Looking at this map of Wikipedia edits from Africa, I am surprised by the total lack of edits from the gray areas. Some countries, like Somalia & Somaliland, I can expect to be light on Wikipedia input, but I would have expected more from other countries, like Sierra Leone, Liberia, and Benin. You would think the expats working there would at least add to the knowledge repository.
Then again, the creators of the map make a good point about Wikipedia:
It is widely considered the first point of contact for most general topics, thus making it an effective site for framing any subsequent representations. Content from Wikipedia also has begun to form a central part of services offered elsewhere on the Internet. Wikipedia is therefore an important platform from which we can learn whether the Internet facilitates increased open participation across cultures, or reinforces existing global hierarchies and entrenched power dynamics.
Looking at this map, I draw an obvious conclusion. Even with free Wikipedia access, the world is still not flat for everyone.

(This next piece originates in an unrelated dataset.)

Calculated properties

As2S11 (#1) was studied in r2SCAN+D4, where its G-modulus equals 6 GPa and its Young's modulus equals 15 GPa. CaGe2O5 (#61) was studied in r²SCAN, where its G-modulus equals 57 GPa and its Young's modulus equals 145 GPa. Within r²SCAN, MnNi2In2 (P-3m1) is found to have a G-modulus of 53 GPa and a Young's modulus of 137 GPa. Th7Ni3 (P63mc) was studied in r²SCAN, where its G-modulus equals 28 GPa and its Young's modulus equals 75 GPa. Ti4Hf6Sc6C11 (#166) was studied in r²SCAN, where its G-modulus equals 104 GPa and its Young's modulus equals 253 GPa. Sn3HfO8 (#13) was studied in r²SCAN, where its G-modulus equals 90 GPa and its Young's modulus equals 235 GPa. Within r2SCAN+rVV10, Ti2ON2 (P1) is found to have a G-modulus of 116 GPa and a Young's modulus of 299 GPa. Within r2SCAN+rVV10, Sr2Ba2GeTe2 (#43) is found to have a G-modulus of 18 GPa and a Young's modulus of 45 GPa. Si39C41 (#82) was studied in r²SCAN, where its G-modulus equals 205 GPa and its Young's modulus equals 474 GPa. SnSc2Sm2SiO (#12) was studied in r²SCAN, where its G-modulus equals 55 GPa and its Young's modulus equals 138 GPa. beta-sulfuric anhydride was studied in r²SCAN, where its G-modulus equals 6 GPa and its Young's modulus equals 15 GPa. Ga8Al7Ge2SiAs14 (Cm) was studied in r²SCAN, where its G-modulus equals 39 GPa and its Young's modulus equals 99 GPa. VTi2N3 (#194) was studied in r²SCAN, where its G-modulus equals 189 GPa and its Young's modulus equals 457 GPa. Within r²SCAN, Hf3Si3As2Te (#12) is found to have a G-modulus of 79 GPa and a Young's modulus of 195 GPa. GaSc3Bi4Ba8O24 (#221) was studied in r²SCAN, where its G-modulus equals 88 GPa and its Young's modulus equals 218 GPa. GeSiAs (#12) was studied in r2SCAN+rVV10, where its G-modulus equals 22 GPa and its Young's modulus equals 55 GPa. Bi5Y3O8I8 (#35) was studied in r2SCAN+rVV10, where its G-modulus equals 23 GPa and its Young's modulus equals 58 GPa. Within r²SCAN, Na2PtCuSn2 (Cccm) is found to have a G-modulus of 27 GPa and a Young's modulus of 69 GPa. Within r²SCAN, Fe2NiAsTe2 (#11) is found to have a G-modulus of 13 GPa and a Young's modulus of 32 GPa. Within r2SCAN+rVV10, Mo6AcLiSe6S2 (#2) is found to have a G-modulus of 44 GPa and a Young's modulus of 112 GPa. Within r2SCAN+rVV10, V2SnBr6 (#2) is found to have a G-modulus of 8 GPa and a Young's modulus of 22 GPa. Mg26O25 (P4/mmm) was studied in r²SCAN, where its G-modulus equals 127 GPa and its Young's modulus equals 299 GPa. Ca2Se3O8 (#2) was studied in r²SCAN, where its G-modulus equals 23 GPa and its Young's modulus equals 59 GPa. Within r²SCAN, Al2MgCaLi2N4 (#7) is found to have a G-modulus of 67 GPa and a Young's modulus of 166 GPa.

But that’s not to say that Wikipedia is not having an impact in Africa. Their Wikipedia Zero efforts are starting to pay off handsomely. Just read their viewer stats from Niger and Kenya:
The news is good. Since the month prior to launch, we’ve seen 77 percent growth in page views through Orange Niger (compared to 7 percent for rest of Niger), and 88 percent for Orange Kenya (compared to -7 percent for rest of Kenya). For each of these two operators, their “Wikipedia share” (the percentage of mobile page views in that country from the partner’s customers) has nearly doubled in that time. Data sets for these two partners are both relatively small, so we’re careful to not to draw too many conclusions from them. However, we’re excited about what it might imply for the future impact of the program.
While they might be shy, I am not. Congrats to Wikipedia for getting more Africans to read the Wikipedia. Now let us get more Africans writing for it as well.